After a predetermined amount of the carbon dioxide-steam mixture
has been injected into the formation, injection of the carbon
dioxide steam mixture is terminated, the well is opened and fluids
including oil are allowed to flow from the formation into the well
from which they are recovered. Production of fluids including oil
is continued until the amount of oil recovered is unfavorable. The
cycle of injection of CO.sub.2 -steam and production may be
repeated as many times as is practical and economical. After
injection of the CO.sub.2 -steam mixture, the well may be shut-in
for a soak-period prior to production to allow the steam and carbon
dioxide to "soak" or remain in the formation in order to obtain
maximum transfer of thermal energy and viscosity reduction from the
injected fluids to the viscous oil and the formation matrix. The
length of the soak period will vary depending upon characteristics
of the formation and the amount of CO.sub.2 -steam injected.
EXPERIMENTAL
Utilizing computer simulations, a well was sunk into a reservoir 20
feet thick, containing a heavy crude of 10.9.degree. API and 61900
cp at 55.degree. F. A straight steam run was first made for
comparison with subsequent runs utilizing various mixtures of
carbon dioxide and steam.
Saturated steam having a 70% quality and a temperature of
590.degree. F. was injected into the reservoir at an injection rate
of 118 barrels of steam (cold water equivalent) per day for 30 days
(total of 3540 barrels of steam injected), after which the well was
turned around and produced for 120 days. Thereafter, runs utilizing
mixtures of carbon dioxide and steam at ratios varying from 100 to
800 SCF of cabon dioxide per barrel of steam (cold water
equivalent) were made and the amount of oil recovered was compared
with the amount of oil recovered using steam only. In each case,
the amount of steam injected (3540 barrels) and the injection and
production times (30 days, 120 days) were maintained constant.

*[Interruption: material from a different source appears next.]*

0.9794, 0.0054], ["Si", 0.0242, 0.7086, 0.9972], ["Ge", 0.2532, 0.5121, 0.0021], ["Si", 0.5122, 0.2178, 0.9993], ["Ge", 0.7365, 0.0086, 0.0011], ["Si", 0.4827, 0.7623, 0.0015], ["Ge", 0.7742, 0.4871, 0.0007], ["Mg", 0.1386, 0.5019, 0.8436], ["Mg", 0.9551, 0.1103, 0.7419], ["Mg", 0.5414, 0.4062, 0.5192], ["Mg", 0.7043, 0.9675, 0.5911], ["O", 0.7085, 0.4321, 0.6379], ["O", 0.2683, 0.2596, 0.568], ["O", 0.0147, 0.9316, 0.8981], ["O", 0.7663, 0.7447, 0.6772], ["Mg", 0.9208, 0.7058, 0.8243], ["O", 0.9939, 0.5519, 0.8018], ["O", 0.2727, 0.0125, 0.5327], ["Mg", 0.3744, 0.7942, 0.8368], ["Mg", 0.3061, 0.0775, 0.7687], ["O", 0.535, 0.7165, 0.957], ["O", 0.7604, 0.966, 0.9479], ["O", 0.195, 0.1237, 0.8771], ["O", 0.3423, 0.6521, 0.7975], ["O", 0.757, 0.553, 0.9513], ["O", 0.0735, 0.8061, 0.821], ["Mg", 0.3563, 0.1755, 0.5167], ["Mg", 0.7955, 0.5691, 0.6679], ["Mg", 0.5829, 0.381, 0.6808], ["Mg", 0.9605, 0.4796, 0.7429], ["Mg", 0.7033, 0.3794, 0.8706], ["O", 0.5597, 0.6655, 0.6145], ["O", 0.858, 0.9577, 0.6253], ["O", 0.5928, 0.5618, 0.796], ["Mg", 0.2491, 0.595, 0.9119], ["Mg", 0.2693, 0.2752, 0.8478], ["Mg", 0.6248, 0.1165, 0.5172], ["O", 0.4565, 0.4766, 0.5695], ["Mg", 0.4542, 0.9577, 0.6183], ["Mg", 0.8231, 0.3881, 0.5099], ["O", 0.9498, 0.5586, 0.4855], ["Mg", 0.4588, 0.5523, 0.8431], ["O", 0.4583, 0.5014, 0.4758], ["Mg", 0.4278, 0.3103, 0.5892], ["Mg", 0.7639, 0.9296, 0.6773], ["Mg", 0.6864, 0.4244, 0.7684], ["Sm", 0.2008, 0.9083, 0.6698], ["Sm", 0.1256, 0.3934, 0.578], ["Mg", 0.0834, 0.662, 0.5114], ["O", 0.4405, 0.4813, 0.7144], ["Mg", 0.7228, 0.699, 0.7378], ["O", 0.0029, 0.1932, 0.9544], ["O", 0.2606, 0.8452, 0.7313], ["O", 0.2222, 0.4949, 0.6333], ["O", 0.7926, 0.7854, 0.4705], ["Mg", 0.4101, 0.9082, 0.5192], ["Mg", 0.9226, 0.1438, 0.5379], ["O", 0.1393, 0.6224, 0.9828], ["Mg", 0.6374, 0.0833, 0.9205], ["Mg", 0.973, 0.094, 0.629], ["O", 0.566, 0.4755, 0.8882], ["Mg", 0.4319, 0.8881, 0.7451], ["O", 0.3253, 0.2456, 0.7896], ["O", 0.4406, 0.0638, 0.725], ["O", 0.2189, 0.6965, 0.4718], ["O", 0.7753, 0.0459, 0.5406], ["Mg", 0.0988, 0.0677, 0.9256], ["O", 0.8614, 0.3855, 0.4458], ["O", 0.7858, 0.5257, 0.7282], ["Mg", 0.5613, 0.773, 0.6643], ["Mg", 0.4828, 0.0725, 0.8402], ["O", 0.754, 0.7744, 0.5561], ["O", 0.2571, 0.278, 0.7065], ["Sm", 0.1642, 0.7016, 0.7663], ["O", 0.4923, 0.9976, 0.8997], ["O", 0.195, 0.5657, 0.5458], ["O", 0.9327, 0.5562, 0.6257], ["O", 0.0063, 0.2812, 0.6323], ["O", 0.9493, 0.7368, 0.9551], ["O", 0.7383, 0.2043, 0.8912], ["Mg", 0.3218, 0.4157, 0.6748], ["O", 0.5139, 0.2389, 0.54], ["Mg", 0.3566, 0.1177, 0.9148], ["O", 0.7226, 0.2446, 0.4821], ["O", 0.5247, 0.724, 0.8661], ["O", 0.9974, 0.3001, 0.7367], ["O", 0.547, 0.7583, 0.7283], ["O", 0.637, 0.6288, 0.4453], ["Mg", 0.4693, 0.6142, 0.7536], ["O", 0.1089, 0.759, 0.6346], ["O", 0.1043, 0.3358, 0.8261], ["O", 0.8734, 0.3576, 0.983], ["Mg", 0.6688, 0.7021, 0.8311], ["O", 0.6233, 0.1246, 0.9839], ["O", 0.4417, 0.2497, 0.9568], ["O", 0.0496, 0.0676, 0.5732], ["O", 0.6114, 0.9418, 0.6456], ["O", 0.8063, 0.7077, 0.877], ["O", 0.3223, 0.4853, 0.9534], ["Mg", 0.6203, 0.5159, 0.592], ["O", 0.1293, 0.0911, 0.7684], ["Mg", 0.2203, 0.1, 0.5844], ["O", 0.3654, 0.8775, 0.4493], ["O", 0.5385, 0.9468, 0.5625], ["Mg", 0.8704, 0.3833, 0.613], ["Mg", 0.104, 0.952, 0.5291], ["Mg", 0.4271, 0.378, 0.9105], ["Mg", 0.3747, 0.1628, 0.6776], ["Mg", 0.7606, 0.1679, 0.8291], ["O", 0.0837, 0.5828, 0.7168], ["Sm", 0.3444, 0.6469, 0.601], ["O", 0.244, 0.0472, 0.9577], ["O", 0.7687, 0.3394, 0.8133], ["Sm", 0.0745, 0.0169, 0.8306], ["O", 0.0799, 0.6105, 0.8885], ["O", 0.3123, 0.0573, 0.6337], ["O", 0.7813, 0.7783, 0.7899], ["Mg", 0.6267, 0.6231, 0.9159], ["Mg", 0.8656, 0.8508, 0.9178], ["O", 0.3062, 0.4703, 0.8672], ["O", 0.8931, 0.0688, 0.806], ["O", 0.6323, 0.0666, 0.8041], ["Sm", 0.922, 0.7696, 0.6056], ["O", 0.052, 0.0675, 0.6829], ["Mg", 0.9087, 0.5841, 0.912], ["Mg", 0.4461, 0.8309, 0.9164], ["Mg", 0.874, 0.2821, 0.9222], ["O", 0.3829, 0.949, 0.8055], ["O", 0.3788, 0.8113, 0.6428], ["O", 0.4285, 0.2279, 0.8724], ["O", 0.4508, 0.3031, 0.6493], ["O", 0.1278, 0.136, 0.4446], ["Mg", 0.9337, 0.3915, 0.8283], ["Mg", 0.8486, 0.8939, 0.5151], ["Mg", 0.7766, 0.6472, 0.5113], ["O", 0.299, 0.2819,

The results from these runs are shown in the accompanying drawing
in which the incremental oil recovered, i.e. the difference between
recovery of oil using straight steam and recovery of oil using a
specific ratio of carbon dioxide to steam, is plotted against the
carbon dioxide/steam ratio (SCF per barrel). It can be seen that
the incremental recovery increases approximately linearly up to a
ratio of about 250 SCF cabon dioxide per barrel of steam, after
which incremental recovery was approximately constant. The results
therefore show that optimum oil recovery is realized when the
carbon dioxide to steam ratio is about 250 SCF carbon dioxide per
barrel of steam (cold water equivalent). Additional amounts of
carbon dioxide do not significantly enhance oil recovery, thereby
only resulting in additional costs of carbon dioxide.